Emma would have squashed it. Disposing of bugs never flustered her. Without hesitation she did away with them. Were she watching me analyze and dance around a necessary procedure here, I’m sure she would say I’m on my own now and I’d just have to deal with it myself. It would be like the time when my daughter was a newborn and I asked Emma over the phone long distance if babies ever stop pooping so much. She just laughed.

On my current issue, I thought of the mess if I were to squash this bug. Whatever I squashed it with – shoe sole, broom, big stick – body parts of the creature would be stuck on the bottom of. I considered my friend Jean’s advice when I told her I didn’t blow the head off of one of Emma’s nurses because of the mess I’d have to clean up: “Ya gotta have a drop cloth.”

Towards evening I returned to the tub to contemplate the fuzzy behemoth. It hadn’t moved – millipede, maybe. No, gigapede. It was alive, though, I could tell: every so often it waved a feeler.

I decided to consult my women writer caregiver friends in my Linkedin discussion group. Some of them are expert gardeners and so I figured someone might know how to deal with this thing.

Answers varied from the callous “Stomp on it!” to the wadded toilet paper method, to – the solution as to what to do with a large, brown, long-legged centipede in the bathtub came from my friend in New Zealand.

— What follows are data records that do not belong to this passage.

Relaxed structures: NbB2

In NbB2, one Nb atom in 8 was replaced by Rh, Ba or La. All runs used one cell of 24 atoms, in which the atoms and the lattice relaxed.

Rh substituting for Nb in NbB2 (P6/mmm), 1 in 8, relaxed in r2SCAN:
{"group": "Amm2", "cell": {"a": 6.752, "b": 10.646, "c": 6.213}, "sites": [["B", "8f", 0.2492, 0.0829, 0.2542], ["B", "8f", 0.2499, 0.1654, 0.0064], ["B", "8f", 0.2525, 0.1672, 0.5057], ["B", "8f", 0.2558, 0.0844, 0.7536], ["Nb", "2a", 0, 0, 0.4829], ["Nb", "2b", 0.5, 0, 0.0137], ["Nb", "2b", 0.5, 0, 0.5131], ["Nb", "4d", 0, 0.2466, 0.2505], ["Nb", "4e", 0.5, 0.2487, 0.7553], ["Rh", "2a", 0, 0, 0.9133]]}

Rh substituting for Nb in NbB2 (P6/mmm), 1 in 8, relaxed in PBEsol:
{"group": "Amm2", "cell": {"a": 6.667, "b": 10.627, "c": 6.197}, "sites": [["B", "8f", 0.2443, 0.0843, 0.2472], ["B", "8f", 0.2482, 0.1672, 0.4952], ["B", "8f", 0.2501, 0.1654, 0.9945], ["B", "8f", 0.2506, 0.083, 0.7462], ["Nb", "2a", 0, 0, 0.4889], ["Nb", "2a", 0, 0, 0.9875], ["Nb", "2b", 0.5, 0, 0.5142], ["Nb", "4d", 0, 0.2487, 0.2458], ["Nb", "4e", 0.5, 0.2471, 0.7493], ["Rh", "2b", 0.5, 0, 0.0797]]}

Rh substituting for Nb in NbB2 (P6/mmm), 1 in 8, relaxed in r2SCAN+SOC:
{"group": "Amm2", "cell": {"a": 6.752, "b": 10.645, "c": 6.213}, "sites": [["B", "8f", 0.2493, 0.0829, 0.2543], ["B", "8f", 0.2499, 0.1654, 0.0064], ["B", "8f", 0.2526, 0.1672, 0.5057], ["B", "8f", 0.2557, 0.0844, 0.7536], ["Nb", "2a", 0, 0, 0.4828], ["Nb", "2b", 0.5, 0, 0.0137], ["Nb", "2b", 0.5, 0, 0.5131], ["Nb", "4d", 0, 0.2465, 0.2505], ["Nb", "4e", 0.5, 0.2487, 0.7554], ["Rh", "2a", 0, 0, 0.9129]]}

Ba substituting for Nb in NbB2 (P6/mmm), 1 in 8, relaxed in r2SCAN:
{"group": "P6/mmm", "cell": {"a": 6.244, "c": 7.082}, "sites": [["B", "4h", "1/3", "2/3", 0.258], ["B", "12o", 0.1703, 0.3405, 0.2672], ["Ba", "1a", 0, 0, 0], ["Nb", "1b", 0, 0, 0.5], ["Nb", "3f", 0, 0.5, 0], ["Nb", "3g", 0, 0.5, 0.5]]}

Ba substituting for Nb in NbB2 (P6/mmm), 1 in 8, relaxed in PBEsol:
{"group": "P6/mmm", "cell": {"a": 6.238, "c": 6.953}, "sites": [["B", "4h", "1/3", "2/3", 0.2566], ["B", "12o", 0.1702, 0.3404, 0.2661], ["Ba", "1a", 0, 0, 0], ["Nb", "1b", 0, 0, 0.5], ["Nb", "3f", 0, 0.5, 0], ["Nb", "3g", 0, 0.5, 0.5]]}

Ba substituting for Nb in NbB2 (P6/mmm), 1 in 8, relaxed in r2SCAN+SOC:
{"group": "P6/mmm", "cell": {"a": 6.242, "c": 7.083}, "sites": [["B", "4h", "1/3", "2/3", 0.258], ["B", "12o", 0.1703, 0.3405, 0.2671], ["Ba", "1a", 0, 0, 0], ["Nb", "1b", 0, 0, 0.5], ["Nb", "3f", 0, 0.5, 0], ["Nb", "3g", 0, 0.5, 0.5]]}

La substituting for Nb in NbB2 (P6/mmm), 1 in 8, relaxed in r2SCAN:
{"group": "P6/mmm", "cell": {"a": 6.255, "c": 6.951}, "sites": [["B", "4h", "1/3", "2/3", 0.2558], ["B", "12o", 0.1698, 0.3396, 0.2628], ["La", "1a", 0, 0, 0], ["Nb", "1b", 0, 0, 0.5], ["Nb", "3f", 0, 0.5, 0], ["Nb", "3g", 0, 0.5, 0.5]]}

La substituting for Nb in NbB2 (P6/mmm), 1 in 8, relaxed in PBEsol:
{"group": "P6/mmm", "cell": {"a": 6.245, "c": 6.847}, "sites": [["B", "4h", "1/3", "2/3", 0.2551], ["B", "12o", 0.1697, 0.3395, 0.2622], ["La", "1a", 0, 0, 0], ["Nb", "1b", 0, 0, 0.5], ["Nb", "3f", 0, 0.5, 0], ["Nb", "3g", 0, 0.5, 0.5]]}

La substituting for Nb in NbB2 (P6/mmm), 1 in 8, relaxed in r2SCAN+SOC:
{"group": "P6/mmm", "cell": {"a": 6.255, "c": 6.951}, "sites": [["B", "4h", "1/3", "2/3", 0.2558], ["B", "12o", 0.1698, 0.3396, 0.2628], ["La", "1a", 0, 0, 0], ["Nb", "1b", 0, 0, 0.5], ["Nb", "3f", 0, 0.5, 0], ["Nb", "3g", 0, 0.5, 0.5]]}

“Don’t squash! Poor little thing,” she said. “Hold a jar over, slide a piece of cardboard underneath, and scoop it up. Put it outside,….chances are nature will get it! Will it hurt your strawberries?”

No, it wouldn’t hurt the strawberries. But it would freak me out if I picked one only to discover this enormous creepy creature crawling on it, or even beneath it.

Somebody advised that centipedes eat cockroaches. A compelling argument for saving this critter.

“Centipedes I don’t mind, cockroaches I do,” my friend continued. “Luckily we don’t get these down here. Stick insects I really like!” No cockroaches – a compelling reason to move to New Zealand.

“Centipedes in the toilet! Ugh!” she said.

Another member of the group said that karmically, this centipede might be a female and remember me when it has babies and teach her babies to kill all cockroaches in the area. In our case, it’s not cockroaches, per se, but large black waterbugs. When we moved into our house 10 years ago, we had waterbugs. I called the exterminator. A short time after the exterminator had come and gone, I walked down the back stairs into the kitchen one night in the dark in my bare feet. “How’d these blueberries get all over the floor?” I wondered. I turned on the light: baby waterbugs. I called the exterminator. We’ve been relatively waterbug free ever since. But one can never be too sure.

So, now, I had to size things up. I had to act before it got dark. I went around the house searching for just the right jar. I chose a little blue one and took it to the tub. Too small. I went back and chose another. Too big. Then, a third: just the right size. Next I had to select the right piece of cardboard. Being a writer and environmentally conscious (read frugal), I save the backs of writing tablets. This piece had to be not too big, but flexible, yet not too wimpy. I found the back of a four-by-eight tablet. It still had the top on that the paper had been attached to, so it had a handle. Perfect. I opened the bathroom window wide.

Tools in hand, I approached the critter. OK, now I had to figure under which end to slide the cardboard. If I slid it under the rear, the critter might run off. If I slid it under the front, it would see me coming and scamper up my arm. I chose the rear. I lifted the jar only barely enough to slide the cardboard under, then I clamped down the jar. Then I had to ensure the jar’s being firmly clamped to the cardboard on all sides as I hoisted the apparatus to the window. I reached my arms far out the window. I aimed the jar away from me. I made sure the wind was not blowing in my direction. I separated jar and cardboard. And, down sailed Cindi the Centipede.

I got back onto my discussion board: “Success!” I trumpeted. “Mission accomplished.

“I wonder if the two-story drop hurt Cindi?” I speculated.

My New Zealand friend said, “Well done! After all, they have plenty [of] feet to land on!”